**TRY IT**
If a line in the data holds "zero", copy that line out in full.
━━━ INPUT FOR THIS TASK ━━━
Measured properties

formula & method & unit cell \\
\hline
Co2MnSi (Fm-3m) & experiment & a = 5.65 Å \\
LiH5C3O2 (P21/c, 100 K) & experiment & 9.3 Å³ per atom \\
KAlH4 (Pnma, powder, 295 K) & experiment & a = 8.85 Å, b = 5.81 Å, c = 7.35 Å \\
Zn4Cu5Te3O18 (C2) & experiment & 11.3 Å³ per atom \\
CaV3O7 (Pnma, 250 K) & experiment & a = 10.44 Å, b = 10.37 Å, c = 5.29 Å, 13.0 Å³ per atom \\
ZrMn6Ge4.8Ga1.2 (P6/mmm, 10 K) & experiment & a = 5.14 Å, c = 8.16 Å \\
BaSe3 (P-421m, powder) & experiment & a = 7.28 Å, c = 4.25 Å \\
PrBRh3 (Pm-3m) & experiment & a = 4.21 Å, 14.9 Å³ per atom \\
Values from experiment

GaAs (approximate; depends on GaAs orientation and deposition, with ScAs) | experimental | Schottky barrier for electrons 0.81 eV
Si ((111) face, effective zero-bias barrier, (7x7) reconstructed interface, ideality factor 1.05, with Ag, 298 K) | experimental | Schottky barrier for electrons 0.69 eV
SiC (film, 4H, n-type epilayer, zero bias, approximate value for all samples, with Ni, 298 K) | experimental | Schottky barrier for electrons 1.6 eV
Si (with Pt, 300 K) | experimental | Schottky barrier for electrons 0.9 eV
Si ((111) face, n-type, polycrystalline NiSi2, with NiSi2) | experimental | Schottky barrier for electrons 0.66 eV
Si (n-type Si, with IrSi3) | experimental | Schottky barrier for electrons 0.94 eV
GaAs ((110) face, n-type, atomically clean surface, with W, 300 K) | experimental | Schottky barrier for electrons 0.8 eV
SiC (P63mc, (000-1) face, 6H, n-type, C-face, as-deposited sputtered contact, with TaSi2) | experimental | Schottky barrier for electrons 1.8 eV
Si (n-type, low doping, with PtSi) | experimental | Schottky barrier for electrons 0.87 eV
SiC (P63mc, (0001) face, 6H, n-type, Si-face, as-deposited sputtered contact, with MoSi2) | experimental | Schottky barrier for electrons 1 eV
Si (n-type Si, with VSi2) | experimental | Schottky barrier for electrons 0.65 eV
SiC (4H, highest reported value, with Au) | experimental | Schottky barrier for electrons 1.7 eV
Ga2O3 (β, with Au) | experimental | Schottky barrier for electrons 1.4 eV
Si ((111) face, n-type, type B epitaxial NiSi2, flat-band value, with NiSi2) | experimental | Schottky barrier for electrons 0.79 eV
SiO2 (amorphous, film, metal Fermi level to oxide conduction band edge, with Ag) | experimental | Schottky barrier for electrons 4.2 eV
GaAs ((110) face, n-type, clean surface, with Be) | experimental | Schottky barrier for electrons 0.81 eV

- LiNbO3 (R3c, unclamped (constant stress), along c): static permittivity (measured) 30
- CaMgSi2O6 (ceramic, diopside, at microwave frequency): static permittivity (measured) 7.6
- SiC (P63mc, 4H, in the basal plane): static permittivity (measured) 10
- CdS (hexagonal 6mm, constant stress, along c, 298 K): static permittivity (measured) 10
- Pb(Zr0.49Ti0.51)0.94Mn0.021Sb0.016Dy0.008W0.014O3 (P4mm, ceramic, tetragonal perovskite, at 1 kHz, ceramic of density 7.05 g/cm3, 298 K): static permittivity (measured) 680
- Mg2SiO4 (at 1 MHz, 298 K): static permittivity (measured) 6.2
- AlN (ceramic, at 1 MHz, typical commercial ceramic, 298 K): static permittivity (measured) 8.6
- Ca0.85Nd0.1Ti0.5(Mg0.33Nb0.67)0.5O3 (ceramic, microwave frequency): static permittivity (measured) 54
- Ca3Nb2O8 (ceramic, at 5.9 GHz): static permittivity (measured) 38
- GaAs (semi-insulating, microwave substrate): static permittivity (measured) 13
- CuInSe2: static permittivity (measured) 15
- SiO2 (amorphous, film, thermal oxide, approximate): static permittivity (measured) 3.9
- ZrSiO4 (I41/amd, zircon, along c): static permittivity (measured) 11
- Pb0.9Bi0.1ZrO3 (ceramic, orthorhombic perovskite, approximate): static permittivity (measured) 430
- AlN (ceramic, sintered substrate): static permittivity (measured) 9.2
- LiF (at 10 GHz, 293 to 298 K): static permittivity (measured) 9.1
- CaCO3 (aragonite, at about 100 MHz, along a): static permittivity (measured) 9.8
- Nb2O5 (along b): static permittivity (measured) 30
- CdSe (P63mc, wurtzite, along c): static permittivity (measured) 11
- Al2O3 (ceramic, 99% alumina, at 3 GHz): static permittivity (measured) 8.9
- C (diamond): static permittivity (measured) 5.7
- CsH2AsO4 (clamped, along c): static permittivity (measured) 34
- LiTaO3 (along a, 298 K): static permittivity (measured) 54
- RbI: static permittivity (measured) 5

It takes around 0.34 eV to lift an electron across the gap of Li2IrO3.

Li is a metal ($E_g$ = 0 eV).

Values from experiment

| formula | effective paramagnetic moment [μB], experimental |
|---|---|
| NdOs4As12 (Im-3, filled skutterudite, low-temperature Curie-Weiss range, crystal-field ground state, for Nd) | 2.5 |
| CuSO4(H2O)5 (perpendicular to tetragonal axis of crystalline field at Cu, for Cu) | 1.8 |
{"formula": "Ag3Co(CN)6 (P-31m, trigonal, to monoclinic phase, approximate, shear-sensitive)", "source": "lab-measured", "transition pressure [GPa]": 0.1}
{"formula": "K (Im-3m, bcc, to fcc, 298 K)", "source": "lab-measured", "transition pressure [GPa]": 11.6}
{"formula": "Tm (R-3m, hR9-Sm, to hP4-La type, 298 K)", "source": "lab-measured", "transition pressure [GPa]": 32}
{"formula": "Sb (tI, incommensurate, to bcc (cI2, W type), 298 K)", "source": "lab-measured", "transition pressure [GPa]": 28}
{"formula": "HfO2 (to PbCl2 type, coordination 9)", "source": "lab-measured", "transition pressure [GPa]": 30}
{"formula": "CoF2 (P42/mnm, rutile, to fluorite type, Co coordination 6 to 8, within a transition sequence)", "source": "lab-measured", "transition pressure [GPa]": 15}
{"formula": "MgH2 (Pca21, δ, to cotunnite structure, Pnma)", "source": "lab-measured", "transition pressure [GPa]": 17}
{"formula": "SiO2 (β-quartz, to α-quartz, 1001 K)", "source": "lab-measured", "transition pressure [GPa]": 0.6}
{"formula": "YH3 (fcc, to metallic state, band gap closure without structural change)", "source": "lab-measured", "transition pressure [GPa]": 23}
{"formula": "H2O (Pn-3m, ice VII, to ice X (proton symmetrization))", "source": "lab-measured", "transition pressure [GPa]": 70}
{"formula": "GaP (ZnS type, to NaCl or NiAs type, coordination 4 to 6)", "source": "lab-measured", "transition pressure [GPa]": 26}
{"formula": "Ce (γ, to α phase, average of forward and reverse)", "source": "lab-measured", "transition pressure [GPa]": 0.68}
{"formula": "Ti (P63/mmc, hcp (hP2-Mg type), to hP3, AlB2 type, 298 K)", "source": "lab-measured", "transition pressure [GPa]": 2}
{"formula": "AlN (P63mc, wurtzite, to rock salt, 298 K)", "source": "lab-measured", "transition pressure [GPa]": 22.9}
{"formula": "KHSO4 (III, to phase IV, 324.6 K)", "source": "lab-measured", "transition pressure [GPa]": 0.5884}
{"formula": "FeSiO3 (clinopyroxene, disproportionation to Fe2SiO4 spinel plus stishovite, 1300 K)", "source": "lab-measured", "transition pressure [GPa]": 10}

{"formula": "Yb", "source": "experimental", "heat of fusion [kcal/mol]": 1.83}
{"formula": "H2O (ice I)", "source": "experimental", "heat of fusion [kcal/mol]": 1.437}
{"formula": "LaSn3 (Pm-3m, AuCu3 type)", "source": "experimental", "heat of fusion [kcal/mol]": 11.5}
{"formula": "MgZn2 (P63/mmc, C14)", "source": "experimental", "heat of fusion [kcal/mol]": 9.687}
{"formula": "Au (Fm-3m, fcc)", "source": "experimental", "heat of fusion [kcal/mol]": 2.955}
{"formula": "Si (Fd-3m, diamond)", "source": "experimental", "heat of fusion [kcal/mol]": 11.1}
{"formula": "Li2SiO3", "source": "experimental", "heat of fusion [kcal/mol]": 7.2}
{"formula": "N2 (solid)", "source": "experimental", "heat of fusion [kcal/mol]": 0.1732}
{"formula": "Mg2Pb", "source": "experimental", "heat of fusion [kcal/mol]": 9.4}
{"formula": "Sm", "source": "experimental", "heat of fusion [kcal/mol]": 2.06}
{"formula": "Co", "source": "experimental", "heat of fusion [kcal/mol]": 3.7}
{"formula": "H2Se (I)", "source": "experimental", "heat of fusion [kcal/mol]": 0.601}
{"formula": "Ge", "source": "experimental", "heat of fusion [kcal/mol]": 8.35}
{"formula": "AgCl", "source": "experimental", "heat of fusion [kcal/mol]": 3.1}
{"formula": "B2O3", "source": "experimental", "heat of fusion [kcal/mol]": 5.27}
{"formula": "V", "source": "experimental", "heat of fusion [kcal/mol]": 5.461}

In the laboratory, Au0.6837Pd0.3163 (300 K) shows a resistivity of 12.99 μΩ cm.

According to lab measurements, Cr (footnoted temperature not shown) has a resistivity of 12.9 μΩ cm.

In the laboratory, TaS3 (monoclinic, 298 K) shows a resistivity of 300 μΩ cm.

In the laboratory, TaC (NaCl type) shows a resistivity of 30 μΩ cm.

In the laboratory, Ag0.397Pd0.603 (40 wt% Ag, 350 K) shows a resistivity of 42.3 μΩ cm.

In the laboratory, LaI2 (polycrystal, 298 K) shows a resistivity of 64 μΩ cm.

According to lab measurements, Be (after heating to 975 K, 293 K) has a resistivity of 3.2 μΩ cm.

In the laboratory, Pt (273 K) shows a resistivity of 9.83 μΩ cm.

In the laboratory, C8Rb (stage 1 graphite intercalation compound, in the basal plane) shows a resistivity of 12 μΩ cm.

According to lab measurements, Al0.992Si0.008 (polycrystal, solid solution, solution treated at 500 C and water quenched, 293 K) has a resistivity of 3.19 μΩ cm.

In the laboratory, Pb (273 K) shows a resistivity of 19.14 μΩ cm.

In the laboratory, Ta (annealed, gas-free, from smoothed data, 273 K) shows a resistivity of 13.6 μΩ cm.

In the laboratory, Bi (273 K) shows a resistivity of 106.8 μΩ cm.

In the laboratory, HfN (Fm-3m, NaCl type) shows a resistivity of 15 μΩ cm.

In the laboratory, Mg3Bi2 (printed as conductivity, nominal 40.0 at% Bi, 473 K) shows a resistivity of 312 μΩ cm.

In the laboratory, Sm (residual resistivity subtracted, 80 K) shows a resistivity of 52 μΩ cm.

In the laboratory, Na (printed as conductivity) shows a resistivity of 4.76 μΩ cm.

According to lab measurements, NiTi (austenite, approximate value) has a resistivity of 100 μΩ cm.

According to lab measurements, Mn5Si3 has a resistivity of 256 μΩ cm.

In the laboratory, Hf (iodide hafnium with 0.7% Zr, 873 K) shows a resistivity of 106 μΩ cm.

According to lab measurements, ZrC (Fm-3m, NaCl type (B1), 98% dense, 300 K) has a resistivity of 61 μΩ cm.

In the laboratory, HfC (NaCl type, 298 K) shows a resistivity of 37 μΩ cm.

According to lab measurements, Zn (P63/mmc, hcp) has a resistivity of 5.5 μΩ cm.

In the laboratory, Pb (film, metal coating) shows a resistivity of 20.65 μΩ cm.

compound, source, unit cell
BaFe2P2 (I4/mmm), experimental, a = 3.84 Å
NdAl2Ge2 (P-3m1), experimental, "a = 4.27 Å, c = 6.83 Å, 21.6 Å³ per atom"
"Sr0.066Bi2Se2.63S0.36 (R-3m, 295 K)", experimental, "a = 4.13 Å, c = 28.52 Å"
YVO3 (Pnma), experimental, c = 5.28 Å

Reported measurements

[measured] ZrO2 (approximate): melting point = 2760 °C
[measured] MgBr2(H2O)6: melting point = 174.2 °C
[measured] P2O5: melting point = 580 °C
[measured] K2Ge2O5: melting point = 797 °C
[measured] RbBr (Fm-3m, B1): melting point = 680 °C
[measured] Ba3YCl9 (incongruent): melting point = 664 °C
[measured] Hg3Tl2S4 (incongruent): melting point = 375 °C
[measured] FeO (wuestite): melting point = 1420 °C
[measured] Al2O3: melting point = 2080 °C
[measured] TiSi (incongruent (peritectic)): melting point = 1570 °C
[measured] PtF4: melting point = 600 °C
[measured] HfB2 (approximate): melting point = 3250 °C
[measured] Na2CO3 (congruent): melting point = 851 °C
[measured] Pt: melting point = 1789 °C
[measured] Cd0.6Cu0.4 (δ): melting point = 562 °C
[measured] H2SO4(H2O): melting point = 8 °C
[measured] Mg2Si (congruent): melting point = 1085 °C
[measured] RbPb2Bi3Te7 (orthorhombic): melting point = 579 °C
[measured] ZnCl2(H2O)3: melting point = 7 °C
[measured] Tl4CdI6 (incongruent): melting point = 357 °C
[measured] Bi2S3 (bismuthinite, orthorhombic, congruent): melting point = 760 °C
[measured] ClF (solid): melting point = -154 °C
[measured] V (99.8% purity): melting point = 1900 °C
[measured] HBO2 (HBO2 I, cubic): melting point = 236 °C
[measured] Y3Al5O12 (Ia-3d, garnet, Ce-doped): melting point = 1940 °C
[measured] TiPd3 (P63/mmc, TiNi3 type, congruent): melting point = 1530 °C
[measured] H2O (ice): melting point = 0 °C
[measured] Y: melting point = 1524 °C
[measured] Ta2Be17: melting point = 1990 °C
[measured] S (α-S8): melting point = 112.8 °C
[measured] Li3PO4: melting point = 1220 °C
[measured] K3TiCl6: melting point = 762 °C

{"formula": "N2 (Pa-3, α, 15 K)", "source": "experimental", "unit cell": "a = 5.66 Å"}
{"formula": "ZnSO4(H2O)6 (bianchite)", "source": "experimental", "unit cell": "b = 7.2 Å, c = 24.49 Å"}
{"formula": "Sm (hexagonal)", "source": "experimental", "unit cell": "a = 3.62 Å, c = 26.25 Å"}
{"formula": "Al0.50In0.50N (P63mc, film, wurtzite)", "source": "experimental", "unit cell": "a = 3.33 Å, c = 5.38 Å"}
━━━
**COMPLETED TASK**
Si ((111) face, effective zero-bias barrier, (7x7) reconstructed interface, ideality factor 1.05, with Ag, 298 K) | experimental | Schottky barrier for electrons 0.69 eV
SiC (film, 4H, n-type epilayer, zero bias, approximate value for all samples, with Ni, 298 K) | experimental | Schottky barrier for electrons 1.6 eV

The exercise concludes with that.